Prompt
Copy the first line of the material below and every later line through the line containing "Si (Ia-3), -2%", without any other output.

Available data
Relaxed structures: Si

Biaxial strain was applied to pure Si in the (001) plane. Positive strain is tensile. The atoms and the rest of the lattice relaxed, so that the only stress is the imposed one.

Si (Ia-3), -2% biaxial strain in the (001) plane, relaxed in PBE (VASP):
{"group": "Ibca", "cell": {"a": 6.527, "b": 6.527, "c": 6.725}, "sites": [["Si", "16f", 0.1487, 0.1472, 0.1468]]}

Si (Ia-3), -1% biaxial strain in the (001) plane, relaxed in PBE (VASP):
{"group": "Ibca", "cell": {"a": 6.593, "b": 6.593, "c": 6.693}, "sites": [["Si", "16f", 0.1487, 0.148, 0.1478]]}

Si (Ia-3), +1% biaxial strain in the (001) plane, relaxed in PBE (VASP):
{"group": "Ibca", "cell": {"a": 6.624, "b": 6.727, "c": 6.727}, "sites": [["Si", "16f", 0.1494, 0.1485, 0.1493]]}

Si (Ia-3), +2% biaxial strain in the (001) plane, relaxed in PBE (VASP):
{"group": "Ibca", "cell": {"a": 6.591, "b": 6.793, "c": 6.793}, "sites": [["Si", "16f", 0.1499, 0.1483, 0.1496]]}

Si (Ia-3), +2% biaxial strain in the (001) plane, other dimensions held, relaxed in PBE (VASP):
{"group": "Ibca", "cell": {"a": 6.66, "b": 6.793, "c": 6.793}, "sites": [["Si", "16f", 0.15, 0.1491, 0.1499]]}

Relaxed structures: TiTaCAl

A uniaxial stress strained TiTaCAl along [11-20]. Positive strain is tensile. The atoms and the rest of the lattice relaxed, so that the only stress is the imposed one.

TiTaCAl (R3m), -3% uniaxial strain along [11-20], relaxed in PBE (VASP):
{"group": "Cm", "cell": {"a": 5.351, "b": 2.975, "c": 7.279, "beta": 103.43}, "sites": [["Al", "2a", 0.2495, 0, 0.7484], ["C", "2a", 0.2527, 0.5, 0.2573], ["Ta", "2a", 0.0254, 0, 0.0748], ["Ti", "2a", 0.4723, 0, 0.4195]]}

TiTaCAl (R3m), -1.5% uniaxial strain along [11-20], relaxed in PBE (VASP):
{"group": "Cm", "cell": {"a": 5.33, "b": 3.021, "c": 7.269, "beta": 103.8}, "sites": [["Al", "2a", 0.2495, 0, 0.7484], ["C", "2a", 0.2525, 0.5, 0.2571], ["Ta", "2a", 0.0252, 0, 0.0751], ["Ti", "2a", 0.4728, 0, 0.4194]]}

TiTaCAl (R3m), +1.5% uniaxial strain along [11-20], relaxed in PBE (VASP):
{"group": "Cm", "cell": {"a": 5.294, "b": 3.113, "c": 7.239, "beta": 104.49}, "sites": [["Al", "2a", 0.2495, 0, 0.7487], ["C", "2a", 0.252, 0.5, 0.2565], ["Ta", "2a", 0.0248, 0, 0.0755], ["Ti", "2a", 0.4736, 0, 0.4192]]}

TiTaCAl (R3m), +3% uniaxial strain along [11-20], relaxed in PBE (VASP):
{"group": "Cm", "cell": {"a": 5.275, "b": 3.159, "c": 7.224, "beta": 104.86}, "sites": [["Al", "2a", 0.2495, 0, 0.7488], ["C", "2a", 0.2518, 0.5, 0.2563], ["Ta", "2a", 0.0246, 0, 0.0758], ["Ti", "2a", 0.4741, 0, 0.4191]]}

TiTaCAl (R3m), +3% uniaxial strain along [11-20], other dimensions held, relaxed in PBE (VASP):
{"group": "Cm", "cell": {"a": 5.312, "b": 3.159, "c": 7.254, "beta": 104.13}, "sites": [["Al", "2a", 0.2497, 0.5, 0.2505], ["C", "2a", 0.2486, 0, 0.7441], ["Ta", "2a", 0.4733, 0.5, 0.9234], ["Ti", "2a", 0.0284, 0.5, 0.582]]}
Relaxed structures: In2Cu3Sn2

In In2Cu3Sn2, every Cu atom was replaced by Ni, Ag or Au. Each began in the structure of In2Cu3Sn2, and the atoms and the lattice relaxed within its symmetry.

In2Au3Sn2 (C2/m), held on the lattice of In2Cu3Sn2, relaxed in PBE (VASP):
{"group": "C2/m", "cell": {"a": 5.683, "b": 3.424, "c": 14.643, "beta": 97.28}, "sites": [["Au", "2d", 0, 0.5, 0.5], ["Au", "4i", 0.0741, 0, 0.218], ["In", "4i", 0.1365, 0.5, 0.92], ["Sn", "4i", 0.2134, 0, 0.6413]]}

Relaxed surfaces of ZnNiGe (P63/mmc)

Miller indices refer to the conventional cell with roughly a = 4.0 Å, c = 5.4 Å. A slab's termination, or an adsorbate's site, needn't be the most stable one. Unless it was free, the lattice is the bulk crystal's, which may come from another functional.

A (0001) slab (12 Ge, 12 Ni and 12 Zn atoms), relaxed in r2SCAN with the first 14 atoms held:
36
Lattice="4.1059 0 0 0 7.1116 0 0 0 30.5954" pbc="T T F"
Zn 0 0 12.528
Zn 2.053 3.556 12.528
Ge 2.053 1.185 13.913
Ni 0 2.371 13.913
Ge 0 4.741 13.913
Ni 2.053 5.926 13.913
Zn 0 0 15.298
Zn 2.053 3.556 15.298
Ni 2.053 1.185 16.682
Ge 0 2.371 16.682
Ni 0 4.741 16.682
Ge 2.053 5.926 16.682
Zn 0 0 18.067
Zn 2.053 3.556 18.067
Zn 0 2.26 7.1
Ge 2.053 3.615 7.637
Ge 0 6.958 7.664
Ni 2.053 1.241 8.44
Ni 0 4.63 8.412
Zn 2.053 5.93 9.107
Zn 0 2.328 9.637
Ni 2.053 3.592 10.079
Ni 0 7.037 10.099
Ge 2.053 1.101 10.824
Ge 0 4.746 10.838
Ge 0 2.455 19.771
Ge 2.053 5.921 19.757
Ni 2.053 3.631 20.496
Ni 0 7.075 20.516
Zn 2.053 1.228 20.959
Zn 0 4.738 21.489
Ni 0 2.315 22.155
Ni 2.053 6.038 22.184
Ge 2.053 3.709 22.931
Ge 0 7.052 22.958
Zn 2.053 1.296 23.495

A (0001) slab (6 Ge, 6 Ni and 6 Zn atoms), relaxed in r2SCAN with the first 6 atoms held:
18
Lattice="4.1059 0 0 -2.053 3.5558 0 0 0 29.2108" pbc="T T F"
Ni 2.053 1.185 12.528
Ge 0 2.371 12.528
Zn 0 0 13.913
Ge 2.053 1.185 15.298
Ni 0 2.371 15.298
Zn 0 0 16.682
Ge 0 2.371 6.74
Ni 2.053 1.185 7.456
Zn 0 0 8.099
Ni 0 2.371 9.17
Ge 2.053 1.185 9.839
Zn 0 0 11.081
Ni 2.053 1.185 17.671
Ge 0 2.371 18.364
Zn 0 0 19.441
Ni 0 2.371 20.942
Ge 2.053 1.185 21.349
Zn 0 0 22.06

Relaxed structures: Ni13In9 with Pb on 2 of 9 In sites

The cell and atoms relaxed within their starting symmetry. The learned potential PET-MAD chose the sites of any additives.

The crystal (In7Ni13Pb2), relaxed in r2SCAN:
{"group": "P-1", "cell": {"a": 6.718, "b": 6.736, "c": 8.434, "alpha": 107.66, "beta": 107.92, "gamma": 102.52}, "sites": [["In", "1e", 0.5, 0.5, 0], ["In", "2i", 0.173, 0.442, 0.1898], ["In", "2i", 0.1755, 0.4353, 0.6137], ["In", "2i", 0.294, 0.0432, 0.3353], ["Ni", "1a", 0, 0, 0], ["Ni", "1b", 0, 0, 0.5], ["Ni", "1h", 0.5, 0.5, 0.5], ["Ni", "2i", 0.056, 0.2953, 0.8382], ["Ni", "2i", 0.2552, 0.7526, 0.0202], ["Ni", "2i", 0.2616, 0.7585, 0.4972], ["Ni", "2i", 0.4568, 0.2243, 0.6777], ["Ni", "2i", 0.4587, 0.2293, 0.1646], ["Pb", "2i", 0.2495, 0.9788, 0.8097]]}
Relaxed structures: Ba2IrO4

Biaxial strain was applied to Ba2IrO4 in the (100) plane. Positive strain is tensile. The atoms and the rest of the lattice relaxed, so that the only stress is the imposed one.

Ba2IrO4 (I4/mmm), relaxed in PBEsol:
{"group": "I4/mmm", "cell": {"a": 3.981, "c": 13.198}, "sites": [["Ba", "4e", 0, 0, 0.3546], ["Ir", "2a", 0, 0, 0], ["O", "4c", 0, 0.5, 0], ["O", "4e", 0, 0, 0.1553]]}

Ba2IrO4 (I4/mmm), -0.8% biaxial strain in the (100) plane, relaxed in r2SCAN:
{"group": "Immm", "cell": {"a": 3.977, "b": 4.035, "c": 13.253}, "sites": [["Ba", "4i", 0, 0, 0.3545], ["Ir", "2a", 0, 0, 0], ["O", "2b", 0, 0.5, 0.5], ["O", "2d", 0, 0.5, 0], ["O", "4i", 0, 0, 0.155]]}

Ba2IrO4 (I4/mmm), -0.8% biaxial strain in the (100) plane, relaxed in PBEsol:
{"group": "Immm", "cell": {"a": 3.95, "b": 4.01, "c": 13.091}, "sites": [["Ba", "4i", 0, 0, 0.3543], ["Ir", "2a", 0, 0, 0], ["O", "2b", 0, 0.5, 0.5], ["O", "2d", 0, 0.5, 0], ["O", "4i", 0, 0, 0.1561]]}

Ba2IrO4 (I4/mmm), -0.8% biaxial strain in the (100) plane, relaxed in HSE06:
{"group": "Immm", "cell": {"a": 3.956, "b": 4.039, "c": 13.227}, "sites": [["Ba", "4i", 0, 0, 0.3549], ["Ir", "2a", 0, 0, 0], ["O", "2b", 0, 0.5, 0.5], ["O", "2d", 0, 0.5, 0], ["O", "4i", 0, 0, 0.1543]]}

Ba2IrO4 (I4/mmm), +0.8% biaxial strain in the (100) plane, relaxed in r2SCAN:
{"group": "Immm", "cell": {"a": 3.984, "b": 4.041, "c": 13.466}, "sites": [["Ba", "4i", 0, 0, 0.3552], ["Ir", "2a", 0, 0, 0], ["O", "2b", 0, 0.5, 0.5], ["O", "2d", 0, 0.5, 0], ["O", "4i", 0, 0, 0.1535]]}

Ba2IrO4 (I4/mmm), +0.8% biaxial strain in the (100) plane, relaxed in PBEsol:
{"group": "Immm", "cell": {"a": 3.956, "b": 4.013, "c": 13.302}, "sites": [["Ba", "4i", 0, 0, 0.3549], ["Ir", "2a", 0, 0, 0], ["O", "2b", 0, 0.5, 0.5], ["O", "2d", 0, 0.5, 0], ["O", "4i", 0, 0, 0.1546]]}

Ba2IrO4 (I4/mmm), +0.8% biaxial strain in the (100) plane, relaxed in HSE06:
{"group": "Immm", "cell": {"a": 3.935, "b": 4.02, "c": 13.441}, "sites": [["Ba", "4i", 0, 0, 0.3553], ["Ir", "2a", 0, 0, 0], ["O", "2b", 0, 0.5, 0.5], ["O", "2d", 0, 0.5, 0], ["O", "4i", 0, 0, 0.1528]]}

Ba2IrO4 (I4/mmm), +1.6% biaxial strain in the (100) plane, relaxed in r2SCAN:
{"group": "Immm", "cell": {"a": 3.959, "b": 4.073, "c": 13.573}, "sites": [["Ba", "4i", 0, 0, 0.3556], ["Ir", "2a", 0, 0, 0], ["O", "2b", 0, 0.5, 0.5], ["O", "2d", 0, 0.5, 0], ["O", "4i", 0, 0, 0.1528]]}

Ba2IrO4 (I4/mmm), +1.6% biaxial strain in the (100) plane, relaxed in PBEsol:
{"group": "Immm", "cell": {"a": 3.932, "b": 4.045, "c": 13.408}, "sites": [["Ba", "4i", 0, 0, 0.3552], ["Ir", "2a", 0, 0, 0], ["O", "2b", 0, 0.5, 0.5], ["O", "2d", 0, 0.5, 0], ["O", "4i", 0, 0, 0.1539]]}

Ba2IrO4 (I4/mmm), +1.6% biaxial strain in the (100) plane, relaxed in HSE06:
{"group": "Immm", "cell": {"a": 3.907, "b": 4.052, "c": 13.547}, "sites": [["Ba", "4i", 0, 0, 0.3556], ["Ir", "2a", 0, 0, 0], ["O", "2b", 0, 0.5, 0.5], ["O", "2d", 0, 0.5, 0], ["O", "4i", 0, 0, 0.1522]]}

Ba2IrO4 (I4/mmm), +1.6% biaxial strain in the (100) plane, other dimensions held, relaxed in r2SCAN:
{"group": "Immm", "cell": {"a": 4.009, "b": 4.073, "c": 13.573}, "sites": [["Ba", "4i", 0, 0, 0.356], ["Ir", "2a", 0, 0, 0], ["O", "2b", 0, 0.5, 0.5], ["O", "2d", 0, 0.5, 0], ["O", "4i", 0, 0, 0.1526]]}

Ba2IrO4 (I4/mmm), +1.6% biaxial strain in the (100) plane, other dimensions held, relaxed in PBEsol:
{"group": "Immm", "cell": {"a": 3.982, "b": 4.045, "c": 13.408}, "sites": [["Ba", "4i", 0, 0, 0.3557], ["Ir", "2a", 0, 0, 0], ["O", "2b", 0, 0.5, 0.5], ["O", "2d", 0, 0.5, 0], ["O", "4i", 0, 0, 0.1537]]}

Ba2IrO4 (I4/mmm), +1.6% biaxial strain in the (100) plane, other dimensions held, relaxed in HSE06:
{"group": "Immm", "cell": {"a": 3.988, "b": 4.052, "c": 13.547}, "sites": [["Ba", "4i", 0, 0, 0.3566], ["Ir", "2a", 0, 0, 0], ["O", "2b", 0, 0.5, 0.5], ["O", "2d", 0, 0.5, 0], ["O", "4i", 0, 0, 0.1515]]}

Answer section
Relaxed structures: Si

Biaxial strain was applied to pure Si in the (001) plane. Positive strain is tensile. The atoms and the rest of the lattice relaxed, so that the only stress is the imposed one.

Si (Ia-3), -2% biaxial strain in the (001) plane, relaxed in PBE (VASP):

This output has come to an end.